S&P 500 in three months before Fed's first rate increase

Investors can expect U.S. stocks to rise as they await higher interest rates from the Federal Reserve if history is any guide, according to David Rosenberg, Gluskin Sheff & Associates Inc.’s chief economist and strategist.

The Standard & Poor’s 500 Index recorded a median advance of 3.8 percent in the three months before the Fed began lifting its benchmark rate since the 1980s, according to data Rosenberg cited in a report yesterday.

The attached chart highlights the S&P 500’s performance in five periods, occurring in 1986, 1987-1988, 1993-1994, 1999 and 2004, that preceded multiple rate increases. The index rose each time. Gains ranged from 1.2 percent before the latest episode to 7 percent before rates began climbing in 1986.

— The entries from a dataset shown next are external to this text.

MgCu on amorphous HfO2 was studied in ML-r2SCAN (remark: a learned potential made the glass; this method failed a lab check), where its EWF equals 3.36 eV.
Within ML-r2SCAN, largely disordered W3Tc on amorphous HfO2 with 2 O/nm² between them (remark: a learned potential made the glass; this method failed a lab check) is found to have an EWF of 4.16 eV.
a film of Pt3Ni on SiO2 was studied in ML-r2SCAN (remark: a learned potential made the glass; this method failed a lab check), where its EWF equals 5.01 eV.
Within ML-r2SCAN, a film of W3Cr on HfO2, with 4.5 interfacial O atoms per nm² (remark: a learned potential made the glass; this method failed a lab check) is found to have an EWF of 4.16 eV.
Within ML-r2SCAN, a film of Ti3Mg on Al2O3 (remark: a learned potential made the glass; this method failed a lab check) is found to have an EWF of 3.48 eV.
Within ML-r2SCAN, a film of Be3W on ZrO2 (remark: a learned potential made the glass; this method failed a lab check) is found to have an EWF of 3.82 eV.
Within ML-r2SCAN, a film of crystalline HfTcN2 on Al2O3 (remark: a learned potential made the glass; this method failed a lab check) is found to have an EWF of 3.72 eV.
a film of CoLa on HfO2 was studied in ML-r2SCAN (remark: a learned potential made the glass; this method failed a lab check), where its EWF equals 3.30 eV.
Within ML-r2SCAN, a film of crystalline HfPdC2 on ZrO2, with 7 interfacial O atoms per nm² (remark: a learned potential made the glass; this method failed a lab check) is found to have an EWF of 3.99 eV.
a film of crystalline HfMoC2 on HfO2, with 7 interfacial O atoms per nm² was studied in ML-r2SCAN (remark: a learned potential made the glass; this method failed a lab check), where its EWF equals 4.10 eV.
a film of largely disordered Tc3Zr on Al2O3 was studied in ML-r2SCAN (remark: a learned potential made the glass; this method failed a lab check), where its EWF equals 4.05 eV.
Within ML-r2SCAN, a film of Ca3Mo on HfO2 (remark: a learned potential made the glass; this method failed a lab check) is found to have an EWF of 3.25 eV.
Within ML-r2SCAN, crystalline Ti3HfC4 on amorphous Al2O3 (remark: a learned potential made the glass; this method failed a lab check) is found to have an EWF of 4.71 eV.
a film of crystalline IrNi on HfO2 was studied in ML-r2SCAN (remark: a learned potential made the glass; this method failed a lab check), where its EWF equals 4.89 eV.
Within ML-r2SCAN, a film of Tl3Sn on Al2O3, with 2 interfacial O atoms per nm² (remark: a learned potential made the glass; this method failed a lab check) is found to have an EWF of 4.51 eV.
crystalline NNb on amorphous HfSiO4 with 7 O/nm² between them was studied in ML-r2SCAN (remark: a learned potential made the glass; this method failed a lab check), where its EWF equals 5.67 eV.
a film of Ti on ZrO2 was studied in ML-r2SCAN (remark: a learned potential made the glass; this method failed a lab check), where its EWF equals 3.73 eV.
Nb3Be on amorphous ZrO2 was studied in ML-r2SCAN (remark: a learned potential made the glass; this method failed a lab check), where its EWF equals 3.92 eV.
a film of Re3In on HfO2, with 4.5 interfacial O atoms per nm² was studied in ML-r2SCAN (remark: a learned potential made the glass; this method failed a lab check), where its EWF equals 4.71 eV.
a film of ReRu on SiO2 was studied in ML-r2SCAN (remark: a learned potential made the glass; this method failed a lab check), where its EWF equals 4.30 eV.
Within ML-r2SCAN, crystalline Sc3Os on amorphous HfO2 (remark: a learned potential made the glass; this method failed a lab check) is found to have an EWF of 3.43 eV.
a film of crystalline Ti3ScN4 on ZrO2 was studied in ML-r2SCAN (remark: a learned potential made the glass; this method failed a lab check), where its EWF equals 3.63 eV.
Within ML-r2SCAN, a film of crystalline Zr3SiN4 on ZrO2 (remark: a learned potential made the glass; this method failed a lab check) is found to have an EWF of 3.80 eV.
a film of crystalline Ti3MoN4 on HfSiO4 was studied in ML-r2SCAN (remark: a learned potential made the glass; this method failed a lab check), where its EWF equals 4.00 eV.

At the ML-DFT (r2SCAN) level, NbRu$_{7}$ (space group P2$_{1}$, No. 4) shows an estimated band gap E$_{g}$ of 0.0 eV. At the ML-DFT (r2SCAN) level, Ho2 Ni1 Sn3 (space group Fmmm) shows a bulk elastic modulus of 80 GPa. At the ML-r2SCAN+rVV10 level, amorphous tantalum strontium magnesium oxide (Sr/(Ta+Sr+Mg) = 0.14, Mg/(Ta+Sr+Mg) = 0.07) (remark: a learned potential made the glass) shows a mass density (ρ) of 7.2 g/cc. At the ML model of the study of adsorption in HSE06 (starting from r2SCAN's structures) level, the (100) surface of MnPd3 (space group Pm-3m) shows an OH adsorption energy (HSE06) of 0.2 eV. According to ML-r2SCAN+rVV10, Ga$_{6}$Al$_{3}$Mg$_{10}$Sr$_{2}$P$_{17}$ (space group C2/m, No. 12) (at 300 K) has a phonon thermal conductivity of the isotopically pure crystal of 2.3 W m-1 K-1. According to ML-r2SCAN with hybrid band edges, a-Sc$_{0.7}$Si$_{0.3}$O$_{1.41}$N$_{0.16}$ on top of 1L tungsten disulfide (remark: a learned potential made the glass; this method failed a lab check) has a band offset CBM(Sc$_{0.7}$Si$_{0.3}$O$_{1.41}$N$_{0.16}$) − CBM(WS$_{2}$) of 2.2 eV. At the ML-r2SCAN with HSE06's shift level, amorphous Sn–In–Te (45 at.% Sn, 8 at.% In and 47 at.% Te) (remark: a learned potential made the glass; this method failed a lab check) shows an estimated E$_{g}$ (Tauc) of 0.4 eV. At the ML model of the study of adsorption in HSE06 (starting from r2SCAN's structures) level, the (010) surface of Ag2ZnGeS4 (space group Pc) shows a HSE06-calculated oxygen adsorption energy ΔE_O of 2.3 eV. According to ML-r2SCAN+rVV10, TaMnSe$_{3}$ (space group C2/m, No. 12) has a bulk elastic modulus of 43 GPa. According to ML-r2SCAN+rVV10, amorphous gallium hafnium oxide (Hf/(Ga+Hf) = 0.43) (remark: a learned potential made the glass) has an elastic modulus of 127 GPa. According to ML-DFT (r2SCAN), Mo$_{2}$U$_{4}$Rb$_{3}$CsO$_{20}$ (space group P$\bar{1}$, No. 2) has a shear modulus μ of 17 GPa. According to ML-DFT (r2SCAN), GaBaLiAs$_{2}$ (space group C2/m, No. 12) has a clamped-ion dielectric permittivity ε(∞) of 10. According to ML-DFT (r2SCAN), Ga$_{18}$Al$_{8}$Nb$_{4}$La$_{3}$Ca$_{6}$ (space group Cmc2$_{1}$, No. 36) has a bare plasma frequency ω$_{pl}$ of 2.0 eV. At the ML-r2SCAN with HSE06's shift level, amorphous SiPON (24.1 at.% Si, 12.4 at.% P, 31.7 at.% O and 31.7 at.% N) (remark: a learned potential made the glass; this method failed a lab check) shows an estimated E$_{g}$ (Tauc) of 5.2 eV. At the ML-hybrid DFT (HSE06) level, a (110)-oriented surface of PdY$_{2}$SrO$_{5}$ (space group P4/mbm, No. 127) (from the bulk band edges) shows an ionization potential of 4.2 eV. At the ML-r2SCAN+rVV10 with HSE06 band edges level, P4/mmm FeNi(001) on Pnnm PtO2(100) (remark: this method failed a lab check) shows an n-type barrier height of 1.0 eV. According to ML-r2SCAN+rVV10, amorphous As57Bi17W16La10 oxide (remark: a learned potential made the glass) has a mass density (ρ) of 5.6 g/cc. At the ML-HSE06 with spin-orbit coupling where it matters, over all directions level, arsenic trisulfide (As$_{2}$S$_{3}$) (space group P2$_{1}$/c, No. 14) (carriers: electrons) shows a CBM effective mass of 0.9 m₀. At the ML-r2SCAN+rVV10 level, B$_{4}$H$_{4}$RuO$_{6}$ (space group P2$_{1}$2$_{1}$2$_{1}$, No. 19) shows an effective mass of holes of 11 m₀. According to ML-hybrid DFT (HSE06), N on O's site in SbAsO3 (space group P21/c) (remark: further charges may be stable) has a charge-state transition level (−1/0) referenced to the VBM of 1.3 eV. According to ML-DFT (r2SCAN), SnHf$_{4}$Ca$_{23}$O$_{32}$ (space group Amm2, No. 38) has an ε(0) of 16. At the ML-r2SCAN+rVV10 level, amorphous Mg63Si18Se19 (remark: a learned potential made the glass) shows a mass density (ρ) of 2.5 g/cc. According to ML-r2SCAN+rVV10, a film of cadmium oxide (100) (Fm$\bar{3}$m) on titanium disilicide (010) (Cmcm) (remark: this method failed a lab check) has an interface separation energy of 2.3 J m-2. According to ML-r2SCAN+rVV10 with HSE06 band edges, the copper(II) sulfide (0001) (P6$_{3}$/mmc)/aluminum fluoride (01$\bar{1}$2) (R$\bar{3}$c) interface, fit 4 (remark: this method failed a lab check) has an n-type barrier height of 1.9 eV. At the ML-DFT (r2SCAN) level, Hf8Te27Se3 (space group P3m1) shows a ρ(300 K) of 116 μΩ cm. At the ML-DFT (r2SCAN) level, MoHfC$_{2}$ (space group R3m, No. 160) shows a formation enthalpy of -0.6 eV atom⁻¹. At the ML-HSE06+SOC level, the MgSSe (Se content 6.25%)/InGaP (In content 68.75%) heterojunction on a (001) Si$_{0.75}$Ge$_{0.25}$ substrate (remark: this method failed a lab check) shows a band offset VBM(MgS$_{0.9375}$Se$_{0.0625}$) − VBM(In$_{0.6875}$Ga$_{0.3125}$P) of -2.0 eV. According to ML-r2SCAN+rVV10, amorphous niobium barium tungsten gallium oxide (Ba/(Nb+Ba+W+Ga) = 0.24, W/(Nb+Ba+W+Ga) = 0.16, Ga/(Nb+Ba+W+Ga) = 0.1) (remark: a learned potential made the glass) has an elastic modulus of 48 GPa. According to ML-DFT (r2SCAN), Cu$_{2}$Ba$_{4}$O$_{7}$ (space group Cmmm, No. 65) has a bulk elastic modulus of 89 GPa. According to ML-r2SCAN+U, CrMg$_{2}$O$_{4}$Cl (space group Pbcm, No. 57) has an effective mass of holes of 12 m₀. At the ML-hybrid DFT (HSE06) level, Pb$_{2}$Gd$_{3}$Rb$_{15}$O$_{14}$ (space group Imm2, No. 44) shows an estimated band gap E$_{g}$ of 2.8 eV. At the ML-r2SCAN+U level, Sr and Al on each other's sites in Sr3Al2TiO8 (space group P-3m1) (charge: 0) shows an antisite pair formation energy (nearby sites) of 4.1 eV.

{"formula": "Y2NiSnSe6", "sg": "No. 14", "xc": "ML-r2SCAN+rVV10", "remark": "without LO-TO splitting", "highest phonon wavenumber at q = 0 (without LO–TO splitting) [1/cm]": 242}
{"formula": "Be4Zn4Si7P16", "sg": "No. 9", "xc": "ML-r²SCAN", "remark": "without LO-TO splitting", "highest phonon wavenumber at q = 0 (without LO–TO splitting) [1/cm]": 581}
{"formula": "Y2SiO5", "sg": "No. 15", "xc": "ML-r2SCAN+rVV10", "remark": "without LO-TO splitting", "highest phonon wavenumber at q = 0 (without LO–TO splitting) [1/cm]": 990}
{"formula": "RaSrZr2O6", "sg": "No. 5", "xc": "ML-r2SCANh", "remark": "without LO-TO splitting", "highest phonon wavenumber at q = 0 (without LO–TO splitting) [1/cm]": 776}
{"formula": "TlI3", "sg": "No. 12", "xc": "ML-r2SCAN+rVV10", "remark": "without LO-TO splitting", "highest phonon wavenumber at q = 0 (without LO–TO splitting) [1/cm]": 137}
{"formula": "BaMnGeTe6", "sg": "No. 2", "xc": "ML-r2SCAN+rVV10", "remark": "without LO-TO splitting", "highest phonon wavenumber at q = 0 (without LO–TO splitting) [1/cm]": 234}
{"formula": "ScAuO3", "sg": "No. 57", "xc": "ML-r²SCAN", "remark": "without LO-TO splitting", "highest phonon wavenumber at q = 0 (without LO–TO splitting) [1/cm]": 700}
{"formula": "NaBiFeNbO6", "sg": "No. 146", "xc": "ML-r2SCAN+U", "remark": "without LO-TO splitting", "highest phonon wavenumber at q = 0 (without LO–TO splitting) [1/cm]": 804}
{"formula": "NiC4N6", "sg": "P42/mnm", "xc": "ML-r²SCAN", "remark": "without LO-TO splitting", "highest phonon wavenumber at q = 0 (without LO–TO splitting) [1/cm]": 2445}
{"formula": "Rb3Np2UTe3S3", "sg": "No. 187", "xc": "ML-r2SCAN+rVV10", "remark": "without LO-TO splitting", "highest phonon wavenumber at q = 0 (without LO–TO splitting) [1/cm]": 256}
{"formula": "SbH4Ni(HCO2)Cl2", "sg": "No. 2", "xc": "ML-r2SCAN+U+rVV10", "remark": "without LO-TO splitting", "highest phonon wavenumber at q = 0 (without LO–TO splitting) [1/cm]": 3672}
{"formula": "MnInF3", "sg": "No. 148", "xc": "ML-r²SCAN", "remark": "without LO-TO splitting", "highest phonon wavenumber at q = 0 (without LO–TO splitting) [1/cm]": 391}
{"formula": "In3AsS6", "sg": "C2/m", "xc": "ML-r2SCAN+rVV10", "remark": "without LO-TO splitting", "highest phonon wavenumber at q = 0 (without LO–TO splitting) [1/cm]": 355}
{"formula": "Sr4Hf3Si(BO3)8", "sg": "No. 2", "xc": "ML-r2SCAN+rVV10", "remark": "without LO-TO splitting", "highest phonon wavenumber at q = 0 (without LO–TO splitting) [1/cm]": 1395}
{"formula": "AuSr2", "sg": "No. 14", "xc": "ML-r²SCAN", "remark": "without LO-TO splitting", "highest phonon wavenumber at q = 0 (without LO–TO splitting) [1/cm]": 120}
{"formula": "CaTh2Ga2Te8", "sg": "No. 65", "xc": "ML-r2SCAN+rVV10", "remark": "without LO-TO splitting", "highest phonon wavenumber at q = 0 (without LO–TO splitting) [1/cm]": 223}
{"formula": "LaInNiPo", "sg": "No. 160", "xc": "ML-r2SCAN+rVV10", "remark": "without LO-TO splitting", "highest phonon wavenumber at q = 0 (without LO–TO splitting) [1/cm]": 180}
{"formula": "TeRhSb", "sg": "F-43m", "xc": "ML-r²SCAN", "remark": "without LO-TO splitting", "highest phonon wavenumber at q = 0 (without LO–TO splitting) [1/cm]": 196}
{"formula": "CaMgAmNbO6", "sg": "No. 7", "xc": "ML-r²SCAN", "remark": "without LO-TO splitting", "highest phonon wavenumber at q = 0 (without LO–TO splitting) [1/cm]": 751}
{"formula": "ZnV2O6", "sg": "No. 15", "xc": "ML-r²SCAN", "remark": "without LO-TO splitting", "highest phonon wavenumber at q = 0 (without LO–TO splitting) [1/cm]": 994}
{"formula": "Sr3SeS2", "sg": "P-3m1", "xc": "ML-r²SCAN", "remark": "without LO-TO splitting", "highest phonon wavenumber at q = 0 (without LO–TO splitting) [1/cm]": 247}
{"formula": "MnHfS3", "sg": "No. 148", "xc": "ML-r²SCAN", "remark": "without LO-TO splitting", "highest phonon wavenumber at q = 0 (without LO–TO splitting) [1/cm]": 348}
{"formula": "Ga2SiTe5", "sg": "Cc", "xc": "ML-r2SCAN+rVV10", "remark": "without LO-TO splitting", "highest phonon wavenumber at q = 0 (without LO–TO splitting) [1/cm]": 381}
{"formula": "CsPrS2", "sg": "R-3m", "xc": "ML-r2SCAN+rVV10", "remark": "without LO-TO splitting", "highest phonon wavenumber at q = 0 (without LO–TO splitting) [1/cm]": 260}
{"formula": "Ag6ZrF12", "sg": "No. 148", "xc": "ML-r²SCAN", "remark": "without LO-TO splitting", "highest phonon wavenumber at q = 0 (without LO–TO splitting) [1/cm]": 556}
{"formula": "Sr3UN4", "sg": "No. 42", "xc": "ML-r²SCAN", "remark": "without LO-TO splitting", "highest phonon wavenumber at q = 0 (without LO–TO splitting) [1/cm]": 648}
{"formula": "Pb4Hf3TiO12", "sg": "No. 8", "xc": "ML-r²SCAN", "remark": "without LO-TO splitting", "highest phonon wavenumber at q = 0 (without LO–TO splitting) [1/cm]": 785}
{"formula": "Cs2NaVF6", "sg": "No. 12", "xc": "ML-r2SCAN+U", "remark": "without LO-TO splitting", "highest phonon wavenumber at q = 0 (without LO–TO splitting) [1/cm]": 533}
{"formula": "MgZn2S3", "sg": "Fdd2", "xc": "ML-r2SCAN+rVV10", "remark": "without LO-TO splitting", "highest phonon wavenumber at q = 0 (without LO–TO splitting) [1/cm]": 372}
{"formula": "BaSe", "sg": "Fm-3m", "xc": "ML-r²SCAN", "remark": "without LO-TO splitting", "highest phonon wavenumber at q = 0 (without LO–TO splitting) [1/cm]": 113}
{"formula": "Li3MoO4", "sg": "No. 83", "xc": "ML-PBEsol+U", "remark": "without LO-TO splitting", "highest phonon wavenumber at q = 0 (without LO–TO splitting) [1/cm]": 784}
{"formula": "Mg2Al3TiS8", "sg": "No. 166", "xc": "ML-r²SCAN", "remark": "without LO-TO splitting", "highest phonon wavenumber at q = 0 (without LO–TO splitting) [1/cm]": 425}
ML-HSE gives a Ca self-interstitial in CaZn₂TeO₆ in R3 (remark: further charges may be stable) a (+/0) donor level above the valence band of 3.58 eV. ML-HSE gives Ge on Ga's site in Ga4AlSb5 in R3m (remark: further charges may be stable) a (+/0) donor level above the valence band of 0.96 eV. ML-r2SCAN with HSE06 band edges gives La substituting for Ba in BaY₂Si₂O₇F₂ in P1̄ (remark: further charges may be stable) a (+/0) donor level above the valence band of 5.65 eV. ML-r2SCAN with HSE06 band edges gives F substituting for S in Co₃InSnS₂ in R3̄m (remark: further charges may be stable) a (+/0) donor level above the valence band of 0.49 eV. ML-r2SCAN+rVV10 with HSE06 band edges gives a Te-on-Zn antisite in ordered ZnTe₀.₂₅Se₀.₇₅ in P4̄3m (remark: further charges may be stable) a (+/0) donor level above the valence band of 0.70 eV. ML-HSE gives a Se vacancy defect in ZnSe in F4̄3m (remark: further charges may be stable) a (+/0) donor level above the valence band of 1.39 eV. ML-r2SCAN with HSE06 band edges gives Al on C's site in C18H19N in C2 (remark: further charges may be stable) a (+/0) donor level above the valence band of 1.43 eV. ML-HSE gives a S-on-Zn antisite in ordered Mg₀.₇₅Zn₀.₂₅S in P4̄3m (remark: further charges may be stable) a (+/0) donor level above the valence band of 1.00 eV. ML-HSE predicts that a Sr vacancy defect in Sr₃Th₃InAsP₆ in P4̄m2 (remark: further charges may be stable) has a (+/0) donor level above the valence band of 0.23 eV. ML-r2SCAN with HSE06 band edges gives Fe substituting for As in AuGeAs in C2 (remark: further charges may be stable) a (+/0) donor level above the valence band of 0.08 eV. ML-r2SCAN+rVV10 with HSE06 band edges predicts that F substituting for S in ordered Hf₀.₇₅Zr₀.₂₅S₂ in R3̄m (remark: further charges may be stable) has a (+/0) donor level above the valence band of 1.65 eV. ML-HSE predicts that F substituting for O in Ni₃TeO₆ in R3̄ (remark: further charges may be stable) has a (+/0) donor level above the valence band of 3.11 eV. ML-HSE predicts that Te on Ge's site in Ge2Te3 in P-31c (remark: further charges may be stable) has a (+/0) donor level above the valence band of 0.45 eV. ML-r2SCAN with HSE06 band edges gives a Ga vacancy defect in ordered In₁.₅Ga₀.₅S₃ in R3̄ (remark: further charges may be stable) a (+/0) donor level above the valence band of 1.30 eV. ML-r2SCAN with HSE06 band edges gives Cl substituting for O in Mg₂TiO₄ in P4₁22 (remark: further charges may be stable) a (+/0) donor level above the valence band of 4.11 eV. ML-HSE predicts that O vacancy in SrSnO3 in R-3 (remark: further charges may be stable) has a (+/0) donor level above the valence band of 2.79 eV. ML-HSE gives Eu substituting for Pb in Pb₃GeO₅ in P2₁ (remark: further charges may be stable) a (+/0) donor level above the valence band of 1.79 eV. ML-r2SCAN+rVV10 with HSE06 band edges gives interstitial H in MgHgCd2Se4 in I-42m (remark: further charges may be stable) a (+/0) donor level above the valence band of 1.58 eV. ML-r2SCAN with HSE06 band edges gives F substituting for O in Mg₂SiO₄ in P3̄m1 (remark: further charges may be stable) a (+/0) donor level above the valence band of 5.65 eV. ML-HSE predicts that Al substituting for Be in Cd₃BeS₄ in I4̄2m (remark: further charges may be stable) has a (+/0) donor level above the valence band of 2.74 eV. ML-HSE gives a N vacancy defect in ZnBeSi₂N₄ in I4̄ (remark: further charges may be stable) a (+/0) donor level above the valence band of 3.83 eV. ML-r2SCAN with HSE06 band edges predicts that Sb substituting for Sn in Ga₄SnS₇ in Pc (remark: further charges may be stable) has a (+/0) donor level above the valence band of 2.21 eV. ML-HSE gives an interstitial H atom in Tb₂S₃ in Pnma (remark: further charges may be stable; 4f levels left out) a (+/0) donor level above the valence band of 1.28 eV. ML-HSE predicts that Cu substituting for Ge in ordered Ge₀.₅Si₀.₅S₂ in I4̄ (remark: further charges may be stable) has a (+/0) donor level above the valence band of 0.34 eV.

Once the Fed’s target rate for overnight bank loans starts to move higher, there’s “a different tone to the market,” the Toronto-based Rosenberg wrote. “It becomes a classic case of buy the rumor and then sell the fact.”

The S&P 500’s median loss for the three months that followed the first increase was 2 percent, the report said. Shares of smaller companies typically dropped even more, and bigger swings occurred in the Chicago Board Options Exchange Volatility Index, or the VIX.

Commodity producers were among the best-performing stocks both before and after the central bank’s moves began, according to Rosenberg. He added that technology and industrial companies also fared relatively well.